Modal verbs are a kind of auxiliary verb. They facilitate the main verb for suggesting potential, expectation, permission, ability, possibility, and obligation.

When used with the main verb, modal verbs do not end with -s for the third-person singular.  Modal auxiliary verbs never change form, but they have a different form for past tense.

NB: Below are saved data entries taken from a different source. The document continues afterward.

{"formula": "amorphous InGaZnO4 (cooled at 3 K/ps)", "case": "O atom (bonded to 3 In; 3.92 Å from the defect) at an O vacancy holding one H (charge +1; as H on metal; the missing O was bonded to 1 In, 1 Ga and 2 Zn; nearest metals Ga at 1.9 Å, Zn at 2.1 Å, Zn at 2.5 Å, In at 2.6 Å and Ga at 3.5 Å)", "xc": "r²SCAN", "remark": "not checked against measurements; a learned potential made the glass; without the cell's charged background, about 0.2 eV higher per unit of positive charge; with the core hole its sign may differ", "initial-state O 1s binding-energy shift (relative to its element's mean in the defect-free film) [eV]": -0.55, "initial-state O 1s binding-energy shift (relative to the same atom without the defect) [eV]": 0.02}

Computed values

SrCaFeSnO6 (F-43m, No. 216) by r²SCAN+U -> site moments (Fe) 3.54 μB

With DD-r2SCAN, we obtain for B on Si's site next to interstitial H in α-quartz SiO2 in P3221 (net spin 1 μB at charge +1 and 0 μB at charge 0) a (+1/0) thermodynamic transition level above the valence band edge of 1.72 eV and a donor ionization energy (+1/0) of 8.86 eV.
With RPBE//r2SCAN+rVV10, we obtain for the reaction O-H* + O-BCl2* → (O)2BCl* + HCl (later ligand exchange; following O-H* + BCl3 → O-BCl2* + HCl; the grafted B is bonded to one O of the surface) on α-Al₂O₃(0001), hydroxylated, 15.3 bridging OH groups/nm² (1.37 nm² slab cell) (remark: not checked against measurements) a reaction energy with products at infinite separation of -0.25 eV, a ΔEr to the adsorbed product state, prior to desorption of -0.46 eV and a desorption energy of the gas-phase product of 0.20 eV.
Calculations on the dissociation of adsorbed CH₃CH₂CH₂CH₃ into adsorbed CH₃CH₂CH₂CH₂ and H on the Al/Sc-terminated Al₃Sc(111) surface with harmonic transition-state theory on optB88-vdW//rev-vdW-DF2 (remark: the same calculation in rev-vdW-DF2 missed its lab check on barriers) yield a log10(kf/s⁻¹) at 200 °C of -0.3, a log10(kf/s⁻¹) at 300 °C of 1.9, a log10(kf/s⁻¹) at 400 °C of 3.4, a log10 of the reverse rate constant in s⁻¹ at 300 °C, per site at unit coverages of 2.9 and a log10 of the fraction of gas-phase collisions with the surface that lead to reaction at 300 °C of -9.7.
With ωB97M-V without VV10//ωB97X-D3(BJ), we obtain for gaseous OsBr2 (name: osmium dibromide) (remark: not checked against measurements) an isotropic static electronic polarizability of 12.9 Å³.
Calculations on the gas-phase reaction BiMe2(iPr) → BiMe2 + iPr with a collision-limit estimate on ωB97M(2)//PBE0-D3(BJ) (remark: not checked against measurements) yield a maximum possible log10 k∞ at 200 °C, k∞ in s⁻¹ of -2.1, a maximum possible log10 k∞ at 300 °C, k∞ in s⁻¹ of 1.7 and a maximum possible log10 k∞ at 400 °C, k∞ in s⁻¹ of 4.3.
With r2SCAN on r2SCAN+rVV10 geometries, we obtain for an N atom (bonded to H, C and N) of intact adsorbed benzotriazole on pristine TiN (100) facet (at a coverage of 0.86/nm²) a ground-state Bader charge of N of -0.88 e, a Bader charge of N with the core hole (hole charge included) of -0.99 e and a core-hole-induced increase in the adsorbate's Bader electron count (overestimates CT) of 0.92.
Calculations on a surface Hf atom (bonded to 7 O; 1.6 Å below the adsorbate-free surface's top heavy atom) beside intact adsorbed NMe3 on hydroxylated monoclinic HfO₂ (1̄11) facet with 2.3 terminal OH and 2.3 μ-OH groups per nm² (at a coverage of 0.76/nm²) with HSE06 ΔSCF on r2SCAN+rVV10 geometries (remark: its lab check passed, but had no case like this; its calibration, in a metal, may not carry over; less sure for a transition metal in a compound) yield a Hf 4f7/2 core-level binding energy (CLBE, from the surface's pre-adsorption vacuum level, aligned to one measured peak) of 21.63 eV.
With ωB97M-V//ωB97X-D3(BJ), we obtain for the gas-phase dissociation Rh(acac)(C2H4)⁺ → Rh(C2H4) + acac⁺ (rearranged) (acac: acetylacetonato) (remark: not checked against measurements) a reaction energy for dissociation at 0 K of 4.64 eV.
With r2SCAN+rVV10, we obtain for polar orthorhombic (Pca21) ZrO2 with Fe on 12.5% of the cation sites and compensating vacancies on 3.12% of the O sites (stress-free, one quasi-random Zr28Fe4O62 cell, uniform polarization reversal with oxygen crossing the cation planes, through Pbcm) (remark: not checked against measurements; includes an atom's hop to another site; an electronic state is unsure) a transition-state energy for polarization switching, relative to the initial polar state of 123.3 meV per formula unit, a reaction energy of polarization switching, E_final − E_initial, without dopant rearrangement of 23.0 meV per formula unit and a c-axis spontaneous polarization, half the polarization change on switching of 73.0 μC/cm2.
With HSE06 on r2SCAN geometries, we obtain for an O atom (bonded to 2 In, 1 Ga and 1 Zn; 3.19 Å from the defect) at an O vacancy holding one H (charge -1; as H on metal; the missing O was bonded to 3 In and 1 Zn; nearest metals Zn at 1.5 Å, Zn at 1.7 Å, Zn at 1.8 Å, Zn at 2.4 Å and Zn at 3.2 Å) in a-InGaZnO₄ (remark: such values missed their lab check; a learned potential made the glass; metals trap two of the electrons, and in HSE06 such forms are almost never as stable as charge +1; includes a lasting rearrangement of the glass) a NQCC C_Q for ¹⁷O of -3.09 MHz.
With RPBE//rev-vdW-DF2, we obtain for the bond scission of adsorbed CH₃CHCHC that gives CH₃CCHC* and H* on ruthenium (101̄1) a barrier height from the adsorbed reactant to the transition state of 0.56 eV.
With B3LYP-D4/C-PCM, we obtain for the first transition state in the aqueous cleavage of the Si-N bond of Si(NH2)3-N(SiH3)2 (a cluster model of silicon nitride) by F⁻ with NH4⁺ (3 further explicit waters, etchant at 1 mol/L, its parts already together, associative path; at this point: Si-O forms and H transfer) an interatomic distance r(Si-N) for the bond to the departing group of 1.727 angstrom, a magnitude of the imaginary wavenumber of 72 1/cm, a length of the forming Si–O bond of 2.582 angstrom and an angle between the forming bond and the leaving-group bond of 84 °.
With transition-state theory on optB88-vdW//r2SCAN+rVV10, we obtain for (cyclopentadienyl)tris(dimethylamido)hafnium adsorbed on a full inhibitor layer of aniline (bound by aniline → C6H6N* + ½ H2; 2.0 per nm²) on clean W(110) (lateral cell area: 1.48 nm²) (remark: not checked against measurements; its electronic state is in doubt; with estimated vibrations) an activation energy of non-dissociative desorption at 250 °C (Arrhenius) of 1.11 eV, a base-10 logarithm of the rate constant for desorption of the intact molecule in s⁻¹ at 150 °C of 5.9, a base-10 logarithm of the rate constant for desorption of the intact molecule in s⁻¹ at 250 °C of 8.4 and a base-10 logarithm of the rate constant for desorption of the intact molecule in s⁻¹ at 350 °C of 10.1.
Calculations on polar orthorhombic (Pca21) Hf₀.₅Zr₀.₅O₂ with La on 6.25% of the cation sites and compensating vacancies on 1.56% of the O sites (-2% biaxial strain relative to the polar phase's (001) plane, lowest-energy orientation for this phase, one Hf₁₅Zr₁₅La₂O₆₃ SQS cell) with HSE06 on r2SCAN+rVV10 geometries (remark: not checked against measurements) yield an energy relative to the polar orthorhombic Pca2_1 film of -26.9 meV per formula unit.
Calculations on Ga-site Al complexed with a native N interstitial (Al_{Ga}–Nᵢ) in wurtzite gallium nitride (charge 0, spin 1/2, about C1 symmetry, nucleus: N with 1 N at 1.36 Å, 2 Ga at 1.89 to 1.95 Å and 1 Al at 2.15 Å, part of the defect, 1.36 Å from the atom with the most spin) with HSE06 yield a p contribution to the site's PAW-sphere spin magnetisation of 0.175 electrons.
Calculations on HfCuSi in Pnma (r2SCAN structure, axes b < a < c) with r2SCAN yield a Sharvin conductance per unit area through the (111) plane of 0.395 ×10¹⁵ S/m².
With r2SCAN+rVV10, we obtain for zinc blende GaN with Ca on 12.5% of the cation sites and compensating vacancies on 4.17% of the N sites (stress-free, one quasi-random Ga42Ca6N46 cell) (remark: not checked against measurements) a ΔE relative to wurtzite of 40.1 meV per formula unit.
Calculations on a freestanding (100)-oriented monoclinic Hf₀.₅Zr₀.₅O₂ (P21/c) thin film with a thickness of 6 cation layers (layer-by-layer Hf/Zr alternation, 1 O per surface exchanged for Cl (2 Cl per O) in a 27 Å² cell) with r2SCAN+rVV10 (remark: not checked against measurements) yield an average bond length in cation layer 1 from the surface (averaged over both surfaces) of 2.194 angstrom, an average bond length in cation layer 2 from the surface (averaged over both surfaces) of 2.134 angstrom and an average bond length in cation layer 3 from the surface (averaged over both surfaces) of 2.134 angstrom.
With PW6B95-D3(BJ)//ωB97X-D3(BJ), we obtain for the gas-phase protolysis Ru(C2H5)Cp(CO)2 + H2O2 → Ru(OOH)Cp(CO)2 + C2H6 (remark: the same calculation in ωB97M-V missed its lab check on activation energies) an enthalpy of the singlet transition state relative to the separated reactants at 298 K of 190.2 kJ mol⁻¹.
With PBE0-D3(BJ)//ωB97X-D3(BJ), we obtain for the gas-phase dissociative ionization e⁻ + BH2(OEt) → BH2⁺ + OEt + 2 e⁻ (remark: not checked against measurements; a structure keeps a stray imaginary mode) a thermochemical threshold Eth(0 K) of 14.20 eV.
Calculations on the reaction CH2CO* + O* → CHCO* + OH* on Mo(110) with optB88-vdW//rev-vdW-DF2 (remark: not checked against measurements) yield a reaction energy E_rxn, non-interacting separate adsorbates of 0.65 eV.
With transition-state theory on optB88-vdW//r2SCAN+rVV10, we obtain for the reaction O-H* + MoCl5 → O-MoCl4* + HCl on OH- and NH-terminated β-Si₃N₄(0001) (6.0 OH/nm², 6.0 NH/nm²) (cell footprint 1.50 nm², gas pressure set to 10 Pa) (remark: r2SCAN+rVV10 missed its lab check on sticking probabilities; a higher saddle may lie on the way; the slab has a lower form) a base-10 logarithm of the reactive sticking coefficient, 250 °C of -4.1.
With r2SCAN on HSE06 geometries, we obtain for a substitutional S atom complexed with interstitial C (S_{Si}–Cᵢ) in diamond cubic silicon (charge +1, spin 1/2, about Cs symmetry, nucleus: C with 1 S at 1.74 Å and 2 Si at 1.89 Å, part of the defect and with the most spin) (remark: in a test radical the isotropic part was over 25% off the all-electron value) an isotropic ¹³C hyperfine coupling constant of 82.6 MHz and an axial component b of the carbon-13 hyperfine tensor (A∥ = a + 2b) of 40.7 MHz.
With rev-vdW-DF2, we obtain for the reaction Pt(MeCp)(CH3)* → Pt(CH3)* + (MeCp)* on Pt(111) (remark: this method puts whole depositions too far uphill) a reaction energy E_rxn, non-interacting separate adsorbates of -0.12 eV.
Calculations on gaseous MgCl(SMe) (name: chloro(methanethiolato)magnesium) with ωB97M-V without VV10//ωB97X-D3(BJ) yield an electric dipole moment of 1.60 D.
Calculations on germanium (Ge) in Fd3̄m, cubic ((111)[112̄] shear superimposed on a constant hydrostatic tensile stress of 2 GPa, other stress components relaxed, stress and strain relative to the hydrostatic state) with r2SCAN yield a strain enthalpy at 42% shear strain of 315.3 meV atom⁻¹.
Calculations on N on O's site next to a vacancy of O in Cu2O in Pn-3m (charge -1, atom: N with 4 Cu at 1.81 Å, part of the defect) with r2SCAN ΔSCF (remark: such values missed their lab check) yield a N 1s core-level shift with respect to N_O in the -1 charge state of 0.10 eV, an initial-state N 1s binding-energy shift with respect to the N_O defect with charge -1 of 0.15 eV and a final-state contribution to the N 1s core-level shift relative to N on the O site in charge state -1 of -0.05 eV.
With RPBE, we obtain for the Σ59 (7-13)[11-2] symmetric tilt grain boundary in CsCl-type IrAl (remark: not checked against measurements) an EGB of 1.366 J/m^2.
Calculations on the aqueous equilibrium [TaO(OH)4(H2O)]⁻ + C3H4O4 ⇌ [TaO(C3H2O4)(OH)2(H2O)]⁻ + 2 H2O (ligand, in any protonation state: malonate) with r2SCAN-D4/SMD//B3LYP-D4 with no outer waters (remark: not checked against measurements, and ωB97M-V/SMD's mean absolute error on binding constants is 8.1 log units) yield a log10(Keq) at T = 25 °C of 12.4.
Calculations on gaseous TaHF (name: fluorohydridotantalum) with ωB97M-V without VV10//ωB97X-D3(BJ) (remark: not checked against measurements; a ground state's spin is unsure) yield an isotropic static electronic polarizability of 8.54 Å³.
With scalar-relativistic PBE0, we obtain for a single gas-phase pair of neutral Ar and Te atoms (lowest electronic state found, relative to the separated-atom limit) (remark: not checked against measurements) an interatomic potential energy U(r) at r = 2 Å of 3.741 eV, an interatomic potential energy U(r) at r = 2.2 Å of 2.053 eV, an interatomic potential energy U(r) at r = 2.4 Å of 1.397 eV, an interatomic potential energy U(r) at r = 2.6 Å of 0.892 eV, an interatomic potential energy U(r) at r = 2.8 Å of 0.461 eV and an interatomic potential energy U(r) at r = 3 Å of 0.231 eV.
With LAK on r2SCAN geometries, we obtain for an O atom (bonded to 1 In and 2 Zn; to 1 In and 4 Zn without the defect; 3.76 Å from the defect) at interstitial H (charge +1; as a hydroxyl; nearest metals Zn at 2.3 Å, Zn at 2.4 Å, Zn at 2.4 Å, Zn at 2.6 Å and Zn at 2.6 Å) in amorphous In-Zn-O with In:Zn = 1:3 (remark: such values missed their lab check; a learned potential made the glass) a NQCC C_Q for ¹⁷O of 3.04 MHz.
anticotunnite Li2O, +2.4% biaxial strain in the (001) plane, other dimensions held / rigid-ion Morse (force field) / strain energy 4.682 meV/atom / average in-plane stress (tensile positive) 3.725 GPa
PtLi2Rb2O4 (C2/m), on the lattice of K2Li2PtO4 / r2SCAN (remark: without LO-TO splitting) / highest-frequency Γ mode without LO–TO splitting 745 1/cm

amorphous Ga-Zn oxide (Ga:Zn = 5:1), O atom (neighbours Ga at 1.85 Å (which has 5 O), Ga at 1.89 Å (5 O), Ga at 1.89 Å (5 O); 3.82 Å from the defect) at an O vacancy holding one H (charge -1; as H on metal; the missing O was bonded to 2 Ga and 1 Zn; nearest metals Ga at 1.2 Å, Ga at 1.8 Å, Zn at 2.5 Å, Ga at 3.3 Å and Ga at 3.3 Å) / LAK ΔSCF on r2SCAN geometries (remark: not checked against measurements; a learned potential made the glass; metals trap two of the electrons, and in HSE06 such forms are almost never as stable as charge +1; without the cell's charged background, about 0.2 eV higher per unit of positive charge) / core-level O 1s binding-energy shift (relative to its element's mean in the defect-free film): -0.23 eV
wurtzite ZnO, (N<sub>O</sub>–Al<sub>Zn</sub>) defect complex, charge 0, atom: O with 1 Al at 1.81 Å and 3 Zn at 2.01 to 2.05 Å, 1.8 Å from the defect / HSE06 ΔSCF on r2SCAN geometries (remark: such values missed their lab check) / core-level O 1s binding-energy shift (relative to the perfect crystal): 0.55 eV
amorphous oxide of Ga and Zn in the atomic ratio 1:1, O atom (neighbours Ga at 1.84 Å (which has 4 O), Ga at 1.86 Å (4 O), Zn at 2.02 Å (4 O)), defect-free, quenched sample 2 / r2SCAN ΔSCF (remark: not checked against measurements; a learned potential made the glass) / core-level O 1s binding-energy shift (relative to its element's mean in the defect-free film): 0.22 eV
monoclinic ZrO2 (P21/c), Mg on Zr's site, charge 0, atom: O with 1 O at 1.49 Å, 1 Mg at 2.06 Å and 1 Zr at 2.22 Å, 2.1 Å from the defect / HSE06 ΔSCF on r2SCAN geometries (remark: such values missed their lab check) / core-level O 1s binding-energy shift (relative to the same site in the perfect crystal): 2.30 eV / core-level O 1s binding-energy shift (relative to the mean over O's sites in the perfect crystal): 2.05 eV
metal-insulator-metal stack (monoclinic HfO<sub>2</sub>(001), Ti<sub>3</sub>AlC(001) electrodes), O atom (bonded to 1 Al at 1.90 Å, 2 Hf at 2.05 to 2.17 Å and 1 Ti at 2.33 Å; 1.6 Å into the monoclinic HfO2(001) from the electrode's outer plane) in a stack / LAK ΔSCF on r2SCAN geometries (remark: atoms' shifts narrowly missed their lab check; one small model of the interface; the stack's own moments are left out; the shift's zero is unsure by a few tenths of an eV) / core-level O 1s binding-energy shift (relative to the mean line 3 to 5.5 Å from the metal in the monoclinic HfO2(001)): -0.22 eV
amorphous In2O3, O atom (of a hydroxyl; neighbours In at 2.25 Å (which has 5 O), In at 2.30 Å (6 O), In at 2.35 Å (6 O); H at 0.996 Å; 1.0 Å from the defect) at interstitial H (charge +1; as a hydroxyl; nearest metals In at 2.6 Å, In at 2.6 Å, In at 2.9 Å, In at 3.0 Å and In at 3.2 Å) / r2SCAN ΔSCF (remark: a learned potential made the glass; without the cell's charged background, about 0.2 eV higher per unit of positive charge) / core-level O 1s binding-energy shift (relative to its element's mean in the defect-free film): 1.46 eV
SiO2 on Si(001), O atom (bonded to 2 Si at 1.63 Å with an angle of 128°; 3.2 Å from the defect's centre; 2.1 Å into the amorphous SiO2 from the interface) at an O dangling bond (backed by one Si) with Cl in place of the O (charge 0; 4.0 Å into the amorphous SiO2 from the interface) in a stack / r2SCAN ΔSCF on HSE06 geometries (remark: atoms' shifts narrowly missed their lab check; one small model of the interface) / core-level O 1s binding-energy shift (relative to the mean line inside the amorphous SiO2 without the defect): -0.57 eV

DFT results

| crystal | symmetry | system | functional | c-axis resistivity–mean free path product [10⁻¹⁶ Ω m²] |
|---|---|---|---|---|
| Pd3GeSi2 | P4/mmm | - | DFT (PBEsol) | 12.10 |
| trigonal Sc2Pt3Zn | No. 164 | - | DFT (r2SCAN) | 10.28 |
| tetragonal CaAg3Ge | No. 99 | constrained to the CaPd3Ge lattice | DFT (PBEsol) | 13.03 |
| rhombohedral CdAg | No. 166 | - | DFT (r2SCAN) | 9.521 |
| hexagonal TiIrPt | No. 194 | - | DFT (r2SCAN) | 9.748 |
| tetragonal BaPdRhGe2 | No. 119 | - | DFT (r2SCAN) | 32.17 |
| tetragonal CaPdAuP2 | No. 119 | - | DFT (r2SCAN) | 17.02 |
| tetragonal Ru3InSi2 | No. 123 | - | DFT (r2SCAN) | 17.11 |
| hexagonal PtPd5 | No. 187 | constrained to the PtAg5 lattice | DFT (PBEsol) | 7.327 |
| tetragonal Zn2AgGa | No. 123 | - | DFT (r2SCAN) | 8.993 |
| Pd2Au2Sn | I4/mmm | on the lattice of Pd2Au2Al | DFT (r2SCAN) | 11.83 |
| tetragonal CuPdP | No. 129 | - | DFT (r2SCAN) | 11.05 |
| tetragonal MoAlC | No. 129 | constrained to the NbAlC lattice | DFT (PBEsol) | 44.02 |
| trigonal SrMgCu2Ga2 | No. 164 | constrained to the SrMgAu2Ga2 lattice | DFT (r2SCAN) | 69.48 |
| tetragonal Sc3Pt2Ga | No. 123 | - | DFT (r2SCAN) | 24.59 |
| CaAu3B | P-6m2 | - | DFT (PBEsol) | 7.467 |
| tetragonal SrRhIrGe2 | No. 119 | - | DFT (r2SCAN) | 16.42 |
| tetragonal ZrAlC | No. 129 | - | DFT (PBEsol) | 15.31 |
| hexagonal Mg5Cu | No. 189 | - | DFT (r2SCAN) | 12.36 |
| hexagonal NbPtSi | No. 186 | - | DFT (r2SCAN) | 18.16 |
| rhombohedral Sr2Zn3Ge | No. 166 | - | DFT (r2SCAN) | 9.528 |
| rhombohedral Sr2RuGa | No. 160 | - | DFT (r2SCAN) | 19.72 |
| tetragonal CuAu2InSb2 | No. 115 | constrained to the AgAu2InSb2 lattice | DFT (r2SCAN) | 19.55 |
| rhombohedral Mg5Ag | No. 155 | constrained to the Mg5In lattice | DFT (r2SCAN) | 12.11 |
| tetragonal CaRu2GeP | No. 107 | - | DFT (r2SCAN) | 11.77 |
| trigonal LaPt2AgSi2 | No. 164 | - | DFT (r2SCAN) | 26.12 |
| rhombohedral Cu5Sn | No. 155 | - | DFT (PBEsol) | 11.51 |
| BaAuInGe2 | I-4m2 | - | DFT (r2SCAN) | 39.27 |
| tetragonal BaMgPt2Si | No. 119 | - | DFT (r2SCAN) | 26.41 |
| tetragonal Mg5Y | No. 123 | - | DFT (r2SCAN) | 22.36 |
| Ca4CuZn | P4/mmm | on the lattice of Ca4AuZn | DFT (r2SCAN) | 13.82 |
| CuInSn | P4/nmm | - | DFT (r2SCAN) | 11.43 |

The modal auxiliaries include:

Present Tense Past Tense

Will

Can

Must (have to)

May

Should (ought to) (had better)

Would (used to)

Could

(Had to)

Might

Should (ought to)

NB: The words in parentheses ( ) are semi-modals. They have the same meaning, but they are different grammatically.

Will – Would

Will indicates a ‘willingness’ to do something in the future. The negative form of willwill not (won’t) indicates an ‘unwillingness’ (refusal, reluctance) to do something.

Example:

  • I will give you another opportunity.
  • I will play tomorrow.
  • They will arrive at 10 AM.
  • She won’t come today.

Would indicates general or repeated willingness in the past. It also indicates preference in the present.  

Example:

  • If you did not leave, I would still be taking care of you.
  • Whenever I had to go there, they would throw a party.
  • We thought that people would buy this book.
  • If I were you, I would not do it.
  • I would like to make a toast.

 

Used to sometimes replaces would but sometimes it would be grammatically incorrect if we use used to in place of would.  

Example:

  • When I was in school, I used to make sketches.
  • He often used to cry at night without reason.
  • I used to take a break at this time of the year.

Can – Could – May – Might

These modals express possibility and ability.

Can indicates ability. Could indicates ability with an option.

Example:

  • I can do it. (The subject ‘I’ is sure about his/her ability)
  • I could do it. (The subject ‘I’ is not sure about his/her ability)
  • They cannot do it. (present)
  • They could not do it. (past)

Can & could also indicate possibility.

Example:

  • The temperature can rise this month.
  • They can’t go too far by now.
  • It could rain later.

May and might both indicate possibility but might can suggest that there is less possibility than may.  

Example:

  • It may rain later.
  • It might rain later.
  • They may come back.
  • They might come back.

Must

Must indicates necessity.

Example:

  • I must leave now.
  • He must study hard.
  • Alex must go home by 6.00 pm.

Have to has the similar meaning to must but implies less urgency.  

Example:

  • I have to leave now.
  • He has to study hard.
  • Alex has to go by 6.00 pm.
  • I had to leave then. (past)
  • He had to study hard to pass the exam. (past)

Should

Should indicates obligation and probability.

Example:

  • You should come home early.
  • You should not smoke at all.
  • I should visit my parents more often.
  • There should be an extra key for the lock in the drawer. (probability)
  • He should have reached by now. (probability)
  • I should have done that. (obligation in the past)

Ought to and had better sometimes replaces should.

Example:

  • You ought to come home early.
  • We ought to have taken a taxi. (Past)
  • We had better leave. (Had better is generally used in spoken English.)
  • I think parents ought to give children more freedom. (Had better won’t be appropriate here.